Lady Bird, written and directed by Greta Gerwig is a beautiful film about tender and turbulent ties that bind mothers and daughters. Marion McPherson (Laurie Metcalf) is a working woman, relentlessly focused on keeping her family afloat after the loss of her husband’s (Tracy Letts) job. She is also annoyingly controlling, deeply opinionated, and committedly compassionate.
Qualities that we can live with and even find charming in other people’s mothers, are not necessarily so charming in our own mothers, and certainly not during the turbulent teen years, marked by hormones and rebellion, boyfriends and temptations. Saoirse Ronan is brilliant in the role of Marion’s daughter, Christine “Lady Bird” McPherson” (I am a devoted fan now).

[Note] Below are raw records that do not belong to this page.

Calculated properties

δ-AuSn, palladium replacing tin, x_Pd = 25%
functional: DFT-PBEsol
N(E) within ~0.4 eV of EF: 0.466 states/eV per atom

D019 Ti₃In, niobium replacing indium, 1-in-6 replacement
functional: OFR2
N(E) within ~0.4 eV of EF: 1.187 states/eV per atom

orthorhombic Al3 Pt1 Y4 (Pmm2), gallium replacing platinum, 1-in-4 replacement
functional: rev-vdW-DF2
N(E) within ~0.4 eV of EF: 0.902 states/eV per atom

monoclinic Pt2 S2 Se4 Ta1 (Cm), neutral sulfur vacancy (next to 2 Pt and 1 Ta), supercell size: 27 atoms
functional: r²SCAN+D3(BJ)
N(E) within ~0.4 eV of EF: 0.349 states/eV per atom

monoclinic Ag3 Pt5 (Cm)
functional: vdW-DF
N(E) within ~0.4 eV of EF: 0.755 states/eV per atom

Chevrel-phase Mo₆BiSe₈, neutral molybdenum vacancy, supercell size: 30 atoms
functional: r²SCAN+SOC
N(E) within ~0.4 eV of EF: 0.390 states/eV per atom

MoCrC (P3m1), neutral Cr-on-Mo antisite, 27-atom cell
functional: DFT (r2SCAN)
N(E) within ~0.4 eV of EF: 0.716 states/eV per atom

cubic Ge1 V7 (Pm3̄), aluminum replacing germanium, 1-in-4 replacement
functional: vdW-DF2
N(E) within ~0.4 eV of EF: 1.113 states/eV per atom

tetragonal Ag1 Cu2 Ni3 Sn2 (P4̄m2), gold replacing silver, 1-in-4 replacement
functional: r²SCAN+SOC
N(E) within ~0.4 eV of EF: 0.499 states/eV per atom

antiperovskite Co₃ZnC
functional: hybrid DFT (HSE06)
remark: doubtful: the cell isn't fully relaxed
N(E) within ~0.4 eV of EF: 0.158 states/eV per atom
spin polarisation near the Fermi level: -24.28 %
highest spin magnetic moment among all atomic sites: 1.959 Bohr magnetons

trigonal C2 Hf1 Ta1 (P3m1), manganese replacing hafnium (site 1 of 3), 1-in-9 replacement
functional: DFT (r2SCAN)
remark: doubtful: the run may have ended in a false, metastable or unconverged electronic or spin state
N(E) within ~0.4 eV of EF: 0.276 states/eV per atom
spin polarisation near the Fermi level: 0.53 %
total spin magnetic moment of the cell: 0.260 Bohr magnetons
highest spin magnetic moment among all atomic sites: 0.230 Bohr magnetons

ZrTiNbN3 (I4mm), neutral Nb-on-Zr antisite, 30-atom cell
functional: DFT (LDA)
N(E) within ~0.4 eV of EF: 0.413 states/eV per atom

Zr2Ge (I4/mcm)
functional: rMS-RPBEl
N(E) within ~0.4 eV of EF: 0.568 states/eV per atom

monoclinic Ca3 In1 Pt8 (Cm)
functional: hybrid DFT (HSE06)
N(E) within ~0.4 eV of EF: 0.368 states/eV per atom

monoclinic Al2 Au4 Sr3 (C2/m)
functional: r²SCAN+D3(BJ)+SOC
N(E) within ~0.4 eV of EF: 0.497 states/eV per atom

Hf2FeIr (P4/mmm)
functional: DFT (LDA)
N(E) within ~0.4 eV of EF: 0.709 states/eV per atom
spin polarisation near the Fermi level: 25.88 %
highest spin magnetic moment among all atomic sites: 0.911 Bohr magnetons

La3Pd2Ag (R-3c), neutral La-on-Ag antisite, 24-atom cell
functional: rev-vdW-DF2
N(E) within ~0.4 eV of EF: 0.936 states/eV per atom

trigonal Hf4 N6 Ti1 Zr1 (P3), neutral hafnium vacancy (site 1 of 2), supercell size: 36 atoms
functional: DFT (r2SCAN)
N(E) within ~0.4 eV of EF: 0.267 states/eV per atom

trigonal Co5 Fe6 Pt1 (P3̄m1), aluminum replacing iron (next to 8 Co and 6 Fe), 1-in-18 replacement
functional: DFT (r2SCAN)
N(E) within ~0.4 eV of EF: 0.572 states/eV per atom
spin polarisation near the Fermi level: -52.86 %
total spin magnetic moment of the cell: 80.88 Bohr magnetons
highest spin magnetic moment among all atomic sites: 3.191 Bohr magnetons

tetragonal Mo1 Nb1 W6 (P4/mmm), neutral antisite molybdenum on the tungsten sublattice (site 3 of 3), supercell size: 32 atoms
functional: vdW-DF-cx
N(E) within ~0.4 eV of EF: 0.442 states/eV per atom

fluorite-type platinum dialuminide (Fm3̄m), bismuth replacing platinum, 1-in-16 replacement
functional: HSE03
N(E) within ~0.4 eV of EF: 0.323 states/eV per atom

Ta2Ru5Al3 (P-1)
functional: DFT (r2SCAN)
N(E) within ~0.4 eV of EF: 0.378 states/eV per atom

tetragonal C4 Nb4 Ti1 (I4/m), neutral titanium vacancy, supercell size: 36 atoms
functional: hybrid DFT (HSE06)
N(E) within ~0.4 eV of EF: 0.255 states/eV per atom

Zr4PtSi (P4/mcc), neutral Pt-on-Zr antisite, 24-atom cell
functional: DFT-PBEsol
N(E) within ~0.4 eV of EF: 0.907 states/eV per atom

cubic Ba2 Ir3 O9 (I23), fluorine replacing oxygen (site 1 of 2), 1-in-18 replacement
functional: optPBE-vdW
N(E) within ~0.4 eV of EF: 0.548 states/eV per atom

orthorhombic Ag1 Al2 Mg1 Sr1 (Imm2)
functional: rev-vdW-DF2
N(E) within ~0.4 eV of EF: 0.471 states/eV per atom

monoclinic Mg8 Sr1 Zn4 (C2/m), neutral zinc vacancy, supercell size: 26 atoms
functional: hybrid DFT (HSE06)
N(E) within ~0.4 eV of EF: 0.345 states/eV per atom

trigonal molybdenum hemicarbide (P3̄1m)
functional: DFT (r2SCAN)
N(E) within ~0.4 eV of EF: 0.660 states/eV per atom

monoclinic P2 Pt5 (C2/c), nickel replacing platinum (site 3 of 3), x_Ni = 10%
functional: v2-sregTM
N(E) within ~0.4 eV of EF: 0.454 states/eV per atom

BaPtAuAsSb (P4/nmm)
functional: MS0
N(E) within ~0.4 eV of EF: 0.320 states/eV per atom

monoclinic ordered TaMo₀.₅W₀.₅Se₄ (Pm)
functional: HSE06+D3(BJ)
N(E) within ~0.4 eV of EF: 0.278 states/eV per atom

cubic Al8 Pt3 Ru5 (Pm3̄m)
functional: LAK
remark: doubtful
N(E) within ~0.4 eV of EF: 0.218 states/eV per atom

[HSE06 hybrid DFT] LaCaNaF₆ (space group P3): calculated minimum direct band gap = 9.564 eV
[HSE06 hybrid DFT] chalcopyrite BeCN₂: calculated minimum direct band gap = 5.181 eV
[HSE06 hybrid DFT] Ga3AlAsSb3 (space group Pmm2): calculated minimum direct band gap = 0.948 eV
[DFT (PBEsol)] Bi₃AuO₆ (space group P2/m): calculated minimum direct band gap = 1.176 eV
[rSCAN] Zr2N2O (space group I4/mmm): calculated minimum direct band gap = 2.364 eV
[r2SCAN+D3(BJ)] HgSrBaAs₂ (space group Cmc2₁), same cell size and shape as BaSrHgP₂: calculated minimum direct band gap = 0.492 eV
[DD-RSH-CAM] PdZrBa₂O₆ (space group Fm3̄m): calculated minimum direct band gap = 3.612 eV
[HSE06 hybrid DFT] CuBC₄N₄ (space group P4̄3m): calculated minimum direct band gap = 5.008 eV
[r2SCAN meta-GGA] Pb₃S₂Se (space group C2/c), (001) biaxial strain, ε = -1.6%: calculated minimum direct band gap = 0.604 eV
[HSE06 hybrid DFT] GeAs₄STe₆ (space group P3̄m1): calculated minimum direct band gap = 0.588 eV
[M06-SX] AlB3P4 (space group Cm), +1.6% biaxial strain in the (010) plane: calculated minimum direct band gap = 1.462 eV
[HISS+SOC] PtTiS₃Se (space group P3m1), (0001) biaxial strain, ε = -0.8%: calculated minimum direct band gap = 1.119 eV
[GFN1-xTB (tight binding)] B7N4P3 (space group I-4m2), at 4.5 GPa: calculated minimum direct band gap = 2.761 eV
[r2SCANh] AlInCu₂OSe₃ (space group P1): calculated minimum direct band gap = 0.884 eV
[DFT-LDA] Ga3AlN4 (space group P-43m): calculated minimum direct band gap = 2.473 eV [experiment: Ga3AlN4 (alloy, P63mc): band gap = 3.95 eV (film, 106 nm, 300 K, spectroscopic ellipsometry)]
[PBE0] SnSi7 (space group P-4m2), +2.4% biaxial strain in the (001) plane: calculated minimum direct band gap = 1.488 eV
[ωB97X] Al₂GaN₃ (space group I4/mmm), (001) biaxial strain, ε = -0.8%: calculated minimum direct band gap = 10.15 eV [experiment: Al2GaN3 (alloy, P63mc): band gap = 4.87 eV (film, optical transmittance and reflectance)]
[HSE06 hybrid DFT] Cd₃LiCsO₄ (space group Cm): calculated minimum direct band gap = 2.257 eV
[GW (G0W0@r2SCAN)] PbZnF₆ (space group R3̄), uniaxial strain ∥ [11̄00]: +3%: calculated minimum direct band gap = 5.076 eV
[RS-DDH+SOC] Ba3Lu2S6 (space group I4/mmm): calculated minimum direct band gap = 2.844 eV
[HSE06+D3(BJ)] SbSeCl (space group P6₃mc): calculated minimum direct band gap = 1.362 eV
[GW (G0W0@r2SCAN)] chalcopyrite MgSiN₂: calculated minimum direct band gap = 5.400 eV [experiment: MgSiN2 (Pna21): smallest direct gap = 6.35 eV (film, optical transmittance)]
[HSE06 hybrid DFT] Cd₂K₂OSe₂ (space group C2/m), (010) biaxial strain, ε = +1.5%: calculated minimum direct band gap = 2.187 eV, strain energy E_s = 1.947 meV per atom, mean in-plane stress (negative in compression) = 0.789 GPa
[M06-2X] MgCdZn2O4 (space group I-4m2), +3% biaxial strain in the (001) plane: calculated minimum direct band gap = 7.051 eV
[HSE06+D3(BJ)] TiZrO₄Br₄ (space group C2): calculated minimum direct band gap = 3.299 eV, hole effective mass (harmonic mean over directions) = 1.255 m₀
[DFT-LDA] Te₄Sb₃AsCl₄ (space group Cm), (001) biaxial strain, ε = -3%: calculated minimum direct band gap = 0.852 eV
[DFT (PBEsol)] ScInAl2N4 (space group P2/m): calculated minimum direct band gap = 1.905 eV
[HSE06 hybrid DFT] ordered AlAs₀.₅Sb₀.₅ (space group P3m1): calculated minimum direct band gap = 0.969 eV
[GW (G0W0@r2SCAN)] rock-salt MgTe, under an applied pressure of 1 GPa: calculated minimum direct band gap = 3.511 eV [experiment: MgTe (F-43m) at ambient pressure: band gap = 3.5 eV (quoted in the Experimental column of Table 1)]
[HSE06 hybrid DFT] MgMoN2 (space group P63/mmc), +1% biaxial strain in the (0001) plane: calculated minimum direct band gap = 2.379 eV
[HSE06 hybrid DFT] Hf₂PbSrO₆ (space group Imm2), same cell size and shape as BaPbHf₂O₆: calculated minimum direct band gap = 5.152 eV
[HISS] SrSi2-type BaSi₂, (111) biaxial strain, ε = -2%: calculated minimum direct band gap = 0.485 eV, strain energy E_s = 9.735 meV per atom, mean in-plane stress (negative in compression) = -3.230 GPa [experiment: BaSi2 (Pnma): smallest direct gap = 1.39 eV (film, 500 nm, 295 K, direct absorption edge from photocurrent spectrum)]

It is heart wrenching when she tells her nagging mother, “I am sorry I am not perfect”.
Lady Bird is not happy with the idea of going to college in Sacramento, close to her family’s home. Her eyes are set on New York. “I want to go where culture is”, she says. But her mother prefers that Lady Bird stay closer and go to in-state school and get a break on tuition.
It falls on Lady Bird’s father to play a go-between in the conflicts of his wife and daughter. He is intuitively aware that even when daughters stray far physically or emotionally from their roots, they always come back and he assures Marion “she’ll be back, she’ll come back”.
Lady Bird keenly observes her town and surroundings, and approaches what she sees with a fresh perspective. Her principal congratulates her for writing a beautiful essay on Sacramento and opines that what comes through from the essay is her love for Sacramento. Lady Bird casually responds, “I just pay attention” and the principal says paying attention is in fact, a measure of love. It is only when Lady Bird goes far from her home that she gets an epiphany that it was her mother, who paid the most attention to her needs and milestones.
This is a beautiful film that focuses on subtle mother daughter conflicts and manages to avoid being overly dramatic. On a scale of 1 to 5 with 5 being excellent, I rate the film as 4.6.